After the christmas shoot it slowly progressed to us going to his mum’s place of practice more often and I started to really get into the whole thing. His Mum uses a very high tech bow, very lightweight with sights and everything. We, on the other hand, used old fashioned longbows, which is basically a piece of wood and a string!!
It started off well and I was hitting targets (most of the time) until I started to hurt my elbow. Every time I let go of the arrow the string would hit my elbow despite my best efforts to get it out of the way. It is rather painful as with most of these bows you pull around 40 lbs, which hurt when it hits you! I eventually started to adapt to having a permanent bruise on my elbow and it did knock my confidence. Instead of focusing on the target I was preparing myself for the pain of letting go of the arrow!

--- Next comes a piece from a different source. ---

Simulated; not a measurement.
{"formula": "Rb2ZnH4", "space_group": "Pnma", "property": "point defect", "of": {"defect": "interstitial Zn"}, "method": {"name": "r²SCAN supercell at one k-point, searched from several starting structures in PBEsol, corrected for its size, and set against HSE06's band edges", "program": "VASP 6.6.1, with our DFT code for the band edges and the permittivity, and pydefect 0.10.1 for the correction"}, "notes": ["Charges from +2 to −2 were calculated, in a supercell of 56 atoms whose images lie 10.1 Å apart. There, at one mean-value k-point, away from Γ, VASP relaxed eleven defect structures with PBEsol, and then, with r²SCAN, the best at each charge that the defect held. A relaxation stops, often at its first step in the second functional, once it is predicted to gain under 4 meV more in the first or 8 meV in the second, and that gain is counted. One that runs out of steps may have up to 50 meV left. The size correction (after Kumagai and Oba) uses a static permittivity of 6.5 to 7.2 by axis.", "The remaining notes are on the crystal's structure and ground state.", "The gap in r²SCAN is typically 20 to 30% too narrow, by our tests."], "caution": "Some of these results are doubtful; see the notes after them.", "values": {"host_band_gap_eV": 5.19, "stable_charges": [2, 1, 0, -1], "transition_levels": [{"charges": "+2/+1", "above_valence_band_eV": 2.37, "below_conduction_band_eV": 2.83}, {"charges": "+1/0", "above_valence_band_eV": 2.38, "below_conduction_band_eV": 2.81}, {"charges": "0/-1", "above_valence_band_eV": 4.67, "below_conduction_band_eV": 0.52}], "formation_energy_with_fermi_level_at_valence_band_top_eV": {"+2": -2.02, "+1": 0.34, "0": 2.72, "-1": 7.38, "-2": 13.13}, "formation_energy_with_fermi_level_in_mid_gap_eV": 2.72, "growth_for_these_energies": {"chemical_potentials_from_elements_at_0_K_eV": {"Zn": -0.09}, "in_equilibrium_with": ["elemental Rb", "solid RbZn₁₃ from the Materials Project"]}, "unpaired_electrons": {"+2": 0, "+1": 1, "0": 0, "-1": 1}, "capture_of_a_carrier": {"charge_before": 1, "captures": "electron", "zero_phonon_line_eV": 2.81, "relaxation_energy_eV": 1.72, "mean_phonon_energy_meV": 47, "huang_rhys_factor": null, "classical_barrier_to_nonradiative_capture_eV": 0.17, "emission_peak_if_radiative_eV": 1.09, "emission_width_at_300_K_eV": 0.79}}, "structure": {"cell": {"a": 8.142, "b": 5.997, "c": 10.55}, "sites": [["Rb", "4c", 0.0172, 0.25, 0.185], ["Rb", "4c", 0.3407, 0.25, 0.9045], ["Zn", "4c", 0.2578, 0.25, 0.5825], ["H", "4c", 0.1949, 0.25, 0.4337], ["H", "4c", 0.459, 0.25, 0.5937], ["H", "8d", 0.1835, 0.0261, 0.652]], "relaxed_in": "r²SCAN", "starting_structure": "a calculated one from the Materials Project"}, "ground_state": {"method": "r²SCAN", "program": "our DFT code", "energy_above_hull_meV_per_atom": 0, "magnetic_order": "none"}, "notes_on_the_results": {"notes": ["Aligned by the mean electrostatic potential, HSE06's valence-band top lies 0.47 eV below r²SCAN's, and its conduction-band bottom 0.14 eV above r²SCAN's, whose gap is 4.58 eV with the supercell's settings. Unless it is said below, a deep level stays put while those edges move, so its depth changes by that edge's shift.", "At a charge of +2, it has 4 H at 1.74 to 1.80 Å, and 2 Rb atoms have moved 0.8 Å away from it. At a charge of +1, with one unpaired electron and 42% of the atoms' spin on one Zn, it has 4 H at 1.78 to 1.99 Å, and 2 H atoms have moved 1.0 to 1.3 Å off their sites. At a charge of 0, it has 2 H at 2.00 to 2.09 Å, and one H atom has moved 1.7 Å away from it. At a charge of −1, with one unpaired electron and 67% of the atoms' spin on one Zn and three Rb, it has 2 H at 1.98 to 2.09 Å, and one H atom has moved 1.8 Å away from it.", "At a charge of −2 it or the atoms near it can rearrange, but the best such structure that was found misses being stable by 0.56 eV where it comes nearest: it has 2 H at 1.87 to 2.16 Å, and 3 H atoms have moved 1.4 to 1.8 Å away from it.", "By these energies the crystal can't form from H₂ at 1000 K and 1 bar (−0.71 eV for H), so the growth that needs the least of that gas is taken, whether or not it is the best. From its element at 0 K, whatever else that would form, it costs 0.09 eV less.", "At a charge of +1 the defect can capture an electron from the conduction-band bottom, which frees 2.81 eV. The atoms then move, by 14.3 amu^½ Å in mass-weighted distance, and give 1.72 eV to phonons, so the emission peaks at 1.09 eV. Of that relaxation, 0.37 eV is the correction for the cell's size, mostly for the ions' polarisation beyond it. The motion and its forces are only those within the cell. By the forces that set off that motion, the phonons' mean energy is 47 meV, and so the Huang–Rhys factor is 37. That makes the band 0.67 eV wide at half its height in the cold, and 0.79 eV at 300 K. The two states' parabolas cross 0.17 eV up, which is the classical barrier to capture without light. Any error in HSE06's gap passes into these energies. Stiff modes rule the phonons' mean energy, and far softer ones the atoms' motion, so that Huang–Rhys factor can't be trusted. In our tests in GaN, this method's emission peaks were 0.15 to 0.9 eV too low.", "At a charge of −2 at least one starting structure didn't settle, or rearranged the whole cell, and is left out.", "With the Fermi level less than 1.01 eV above the valence-band top its energy is below zero, so it would form until it had pushed the Fermi level back.", "The charge +1 is stable by only 0.01 eV, which is within this method's error, so it may not be stable at all. Each charge's spin was chosen at a k-point that splits degenerate levels, and in PBEsol unless another came close there, so a higher one may be the true one. Only its likeliest places were calculated, so a lower one may have been missed. Only the nearest neighbours are listed, so longer bonds may be left out. HSE06 often makes so wide a gap too narrow, by a few tenths of an eV or, in the widest, by over 2 eV, so levels may lie further from one edge or both than is given, and one just inside the true gap may be missed. The edges' error also passes into the formation energies of charged states, and of those with a shallow or localised carrier."], "on_the_method": {"known_error": "This sort of defect wasn't checked systematically, but donors' levels deeper than 0.1 eV were 0.4 eV from measured ones on average, and anion vacancies' 0.6 eV; formation energies were 0.5 eV off for Schottky and Frenkel pairs, nearly all in halides, and a like calculation of neutral oxygen vacancies was 0.8 eV off."}}, "run_times": {"this_property": ["Our DFT code, r²SCAN single point (28 atoms, 24 k-points): 13 s on 4 vCPUs (AMD EPYC).", "Our DFT code, HSE06 single point with band energies (28 atoms, 18 k-points, bands at 4 k-points): 2.6 min on 16 vCPUs (AMD EPYC).", "Our DFT code, r²SCAN single point with band energies (28 atoms, 54 k-points, bands at 4 k-points): 7 s on 16 vCPUs (AMD EPYC).", "Our DFT code, r²SCAN DFPT Γ-point phonons, permittivity and Born charges with their ground state (28 atoms, 24 k-points, further k-points of its own for the field's response): 58 s on 16 vCPUs (AMD EPYC).", "pydefect, finite-size charge corrections, 14 runs: 2 s each on 4 vCPUs (Intel Xeon), summing to 28 s.", "Its runs, timed or not, include those on the perfect crystal, and any on an element, but not those behind its hull of competing phases."]}}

We then got invited to go on a field shoot, which is a weekend of walking around a forest shooting at animals. No, not real animals but cardboard cut outs in the shape of different animals, which are placed in different positions and at different distances. It was a great new experience but at the same time I was still worried about the elbow issue until I met a guy who was very experienced in archery. He noticed the bruise on my elbow (One would have had to be partially blind not to notice it) and he commented on it. I told him that I couldn’t seem to find a way of avoiding it. He asked me to show him what I did and immediately spotted where I went wrong. He told me that instead of gripping the bow while drawing the string just to let it rest naturally in the palm of my hand. That was it! For the rest of the weekend I was able to finally shoot without hurting myself.
I don’t know why I thought of this today but it leaves me with another question to ponder. If all it took to eliminate a significant problem (at least for me) was one very small adjustment, then is it possible this same approach could be used in other areas of my life. Maybe I have a tendency to overcomplicate things when the solution may require nothing more than just little changes!